A satellite of mass `5M` orbits the earth in a circular orbit. At one point in its orbit, the satellite explodes into two pieces, one of mass `M` and the other of masses `4M`. After the explosion the mass `M` ends up travelling in the same circular orbit, but in the opposite direction.

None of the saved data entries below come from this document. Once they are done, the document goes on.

Calculated properties

Task: estimate the optB88-vdW//rev-vdW-DF2 result for the reaction MoH2(EtCp)2* → MoH(EtCp)2* + H* on Mo(110) (remark: the same calculation in rev-vdW-DF2 missed its lab check; it probably has a faster way to split).
Answer: reaction barrier measured from the adsorbed reactant 0.16 eV and apparent activation barrier, referenced to the gas-phase reactant -4.43 eV

Q: What does r2SCAN+rVV10 give for the etch step *ReCl3 + *Cl → ReCl4(g) (the Re is an adatom, and takes Cl from the terrace) on Re(0001) with a terrace Cl coverage of 5.7 nm⁻² (surface area of 1.05 nm² per cell) (remark: not checked against measurements; the open-shell product is less sure)?
A: The reaction energy including product desorption is 4.59 eV, the energy to desorb the gaseous product is 4.60 eV and the desorption energy of the gaseous product from its lowest adsorbed form found is 4.98 eV.

Task: estimate the HSE06 on r2SCAN geometries result for an O atom (bonded to 1 In, 1 Ga and 1 Zn at 1.86 to 2.16 Å) in amorphous InGaZnO4 (non-defective cell, melt-quench realization 7) (remark: such values missed their lab check; a learned potential made the glass; the sign means little, as η is near 1).
Answer: C_Q (e²qQ/h) of ¹⁷O -4.44 MHz

Task: estimate the scalar-relativistic r2SCAN result for a two-atom system of uncharged Co and Rh in free space (lowest-energy spin-unrestricted solution found).
Answer: excess of α over β electrons at an interatomic distance of 0.3 Å 2, excess of α over β electrons at an interatomic distance of 0.35 Å 2, excess of α over β electrons at an interatomic distance of 0.4 Å 2, excess of α over β electrons at an interatomic distance of 0.45 Å 2, excess of α over β electrons at an interatomic distance of 0.5 Å 2 and excess of α over β electrons at an interatomic distance of 0.6 Å 2

Q: What does r2SCAN+rVV10 give for the reaction O-Zr(C5H5)(NMe2)2* + NH3 → O-Zr(C5H5)(NH2)(NMe2)* + HNMe2 (co-reactant's ligand exchange; following O-H* + ZrCp(NMe2)3 → O-Zr(C5H5)(NMe2)2* + HNMe2; the grafted Zr is bonded to one O of the surface) on α-cristobalite SiO2(101) surface with a single-silanol density of 4.9 nm⁻² (A = 1.63 nm² per surface cell) (remark: not checked against measurements; other bonds change too)?
A: The reaction energy ΔE, separated reactants → separated products is 0.23 eV, the product-complex energy relative to the separated reactants (products adsorbed, not yet desorbed) is -0.46 eV and the desorption energy of the volatile product is 0.68 eV.

Task: estimate the DFT (r2SCAN) result for a Zn atom (neighbours O at 1.85, 1.87 and 1.91 Å; nearest metal In at 3.01 Å; 2.28 Å from the defect) at an O vacancy (charge +2; the missing O was bonded to 1 In, 1 Ga and 2 Zn; nearest metals Zn at 2.3 Å, Zn at 2.3 Å, Ga at 2.9 Å, Ga at 3.2 Å and In at 3.7 Å) in In-Ga-Zn oxide (amorphous, 4:2:3 metal atomic ratio) (remark: such values missed their lab check; a learned potential made the glass; includes a lasting rearrangement of the glass).
Answer: zinc-67 quadrupolar coupling C_Q 59.6 MHz and η (EFG) 0.21

Q: What does LDA on r2SCAN+rVV10 geometries give for an unsupported ultrathin film of rutile-phase TiO2 (P42/mnm) consisting of 6 cation planes parallel to (100) (double-sided adsorption, 1 NH3 per side per (2×2) cell of 54 Å²) (remark: not checked against measurements; these methods wrongly put other TiO2 phases below rutile)?
A: The excess energy over bulk rutile (space group P42/mnm) and isolated NH3 at 0 K is 163.9 meV per cation.

Task: estimate the PBE0-D3(BJ) on r2SCAN+rVV10 geometries result for the reaction Si-O + HF → Si-F + H-O of one molecule with one Si-O bond in borosilicate glass with an atomic ratio B:Si = 4:15 (modeled as Si30B8O72) (for one representative 1.63 Å Si–O bond, attacked Si coordinated by 4 O, leaving O by 2 Si, Si–O–Si angle 124°) (remark: barely checked against measurements; the glass is a bond-switching model; probably about 0.2 eV too low, to judge by coupled cluster on molecules; the highest of 2 saddles).
Answer: saddle-point energy (isolated molecule + pristine glass taken as zero) 1.06 eV and ETS − E(lowest state of the molecule beside the bond) 1.42 eV

Task: estimate the r2SCAN+rVV10 result for rutile TiO2 with 2 Ga for Ti and 1 O vacancy in 8 formula units (lowest arrangement found, stress-free, space group P1, the ideal rutile cell's axes a ≤ b) (remark: not checked against measurements; functionals disagree on whether it's polar; the cell is polar, so this may be a frozen ferroelectric's response; undoped rutile TiO2 comes out much too soft; includes local shifts around the defects).
Answer: ionic dipole moment per unit volume from formal charges 11.9 μC/cm2

Q: What does PBE0-D3(BJ) on r2SCAN+rVV10 geometries give for the reaction Si-C + NH3 → Si-NH2 + H-C of one molecule with one Si-C bond in CH2-bridged OSG (SiCOH) with CH2 at 25% of the bridging sites (modeled as Si32C16O48H32) (scission of a representative 1.87 Å bond, with 2 O and 2 C around the attacked silicon and 2 H and 2 Si around the leaving carbon, whose other bonds lie 108°, 108° and 120° from it) (remark: not checked against measurements; the glass is a bond-switching model)?
A: The ΔE(free molecule + empty glass → pre-reaction complex) is -0.24 eV.

Q: What does B3LYP-D4/C-PCM give for the first transition state for Si-O bond cleavage by F⁻ in the SiO2 cluster model Si(OH)3-OSi(OH)3 in water (6 further explicit waters, etchant at 1 mol/L, associative path; at this point: Si-F forms)?
A: The distance between the central Si and the leaving O is 1.626 Å, the absolute value of the imaginary frequency is 173 cm^-1, the length of the partially formed Si-F bond is 2.158 Å and the angle between the forming bond and the leaving-group bond is 84 deg.

Task: estimate the PBE0-D3(BJ)//ωB97X-D3(BJ) result for the gas-phase pre-insertion complex of SiH(CH3)3 and SiH2 leading to CH3SiH2SiH(CH3)CH3 (spin multiplicity 1) (remark: not checked against measurements).
Answer: enthalpy minus the summed enthalpies of the isolated reactants, all at 298 K -85.7 kJ/mol

Task: estimate the r2SCAN-D4//ωB97X-D3(BJ) result for gaseous Ge(OH)(dmamp) (name: (1-dimethylamino-2-methyl-2-propoxo)(hydroxo)germanium) (remark: not checked against measurements; the ion is at best metastable; a dipole-bound anion wouldn't show in this basis).
Answer: adiabatic electron affinity (anion optimises to a rearranged structure) -0.20 eV

Q: What does collision theory for hard spheres 5 Å across give for the bimolecular gas-phase insertion step SiH2 + Pt(CH3)2(CO)2 → Pt(SiH2CH3)(CH3)(CO)2 (remark: not checked against measurements; no saddle was found, and the real rate may be far lower; may be far slower at low pressure)?
A: The log10 of an upper limit on the rate constant (cm³ molecule⁻¹ s⁻¹) at 100 °C in the high-pressure limit is -9.4, the log10 of an upper limit on the rate constant (cm³ molecule⁻¹ s⁻¹) at 200 °C in the high-pressure limit is -9.3, the log10 of an upper limit on the rate constant (cm³ molecule⁻¹ s⁻¹) at 300 °C in the high-pressure limit is -9.3 and the log10 of an upper limit on the rate constant (cm³ molecule⁻¹ s⁻¹) at 400 °C in the high-pressure limit is -9.2.

Task: estimate the ωB97M-V/SMD//B3LYP-D4 with no outer waters result for [MoO2(H3SiO4)2(OH)]⁻ in aqueous solution (trigonal bipyramidal, singlet, ligand bound by 2 O, protonated at O ×6; ligand, in any protonation state: silicate).
Answer: highest occupied MO energy -10.619 eV, LUMO level (possibly a diffuse orbital) -0.134 eV, gas-to-solution transfer energy (continuum solvent model) -308.2 kJ/mol and μ about the COM 10.73 D

Q: What does PBE0-D3(BJ)//ωB97X-D3(BJ) give for the gas-phase dissociation AsH2(OSiMe3) → AsH(OSiMe3) + H (remark: not checked against measurements)?
A: The bond dissociation energy at 0 K is 2.82 eV.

After explosion the mass `4M` is

To solve the problem, we will use the principle of conservation of momentum and analyze the motion of the two fragments after the explosion. ### Step-by-Step Solution: 1. **Initial Setup**: - A satellite of mass \(5M\) is in a circular orbit around the Earth with velocity \(v_{5M}\). - The satellite explodes into two pieces: one of mass \(M\) and the other of mass \(4M\). - After the explosion, the mass \(M\) continues in the same circular orbit but in the opposite direction. 2. **Conservation of Momentum**: - Before the explosion, the total momentum of the system is: \[ P_{\text{initial}} = (5M) v_{5M} \] - After the explosion, the momentum of the two pieces must equal the initial momentum: \[ P_{\text{final}} = (4M) v_{4M} - (M) v_{5M} \] - Here, \(v_{4M}\) is the velocity of the mass \(4M\) after the explosion, and we take the direction of \(v_{5M}\) as positive. 3. **Setting Up the Equation**: - According to the conservation of momentum: \[ 5M v_{5M} = 4M v_{4M} - M v_{5M} \] - Rearranging gives: \[ 5M v_{5M} + M v_{5M} = 4M v_{4M} \] \[ 6M v_{5M} = 4M v_{4M} \] 4. **Solving for \(v_{4M}\)**: - Dividing both sides by \(4M\): \[ v_{4M} = \frac{6}{4} v_{5M} = \frac{3}{2} v_{5M} \] 5. **Relating Velocity to Gravitational Parameters**: - The velocity \(v_{5M}\) in a circular orbit can be expressed as: \[ v_{5M} = \sqrt{\frac{GM_e}{r}} \] - Therefore, substituting this into the equation for \(v_{4M}\): \[ v_{4M} = \frac{3}{2} \sqrt{\frac{GM_e}{r}} \] 6. **Comparing with Escape Velocity**: - The escape velocity \(v_e\) from the Earth's gravitational field is given by: \[ v_e = \sqrt{\frac{2GM_e}{r}} \] - To determine if \(v_{4M}\) is greater than \(v_e\): \[ v_{4M} = \frac{3}{2} \sqrt{\frac{GM_e}{r}} = \frac{3}{2} \cdot \frac{1}{\sqrt{2}} v_e = \frac{3}{2\sqrt{2}} v_e \approx 1.06 v_e \] - Since \(v_{4M} > v_e\), the mass \(4M\) has enough kinetic energy to escape Earth's gravitational pull. 7. **Conclusion**: - The mass \(4M\) is unbound and will escape from the Earth's gravitational field. ### Final Answer: The mass \(4M\) is **unbound**.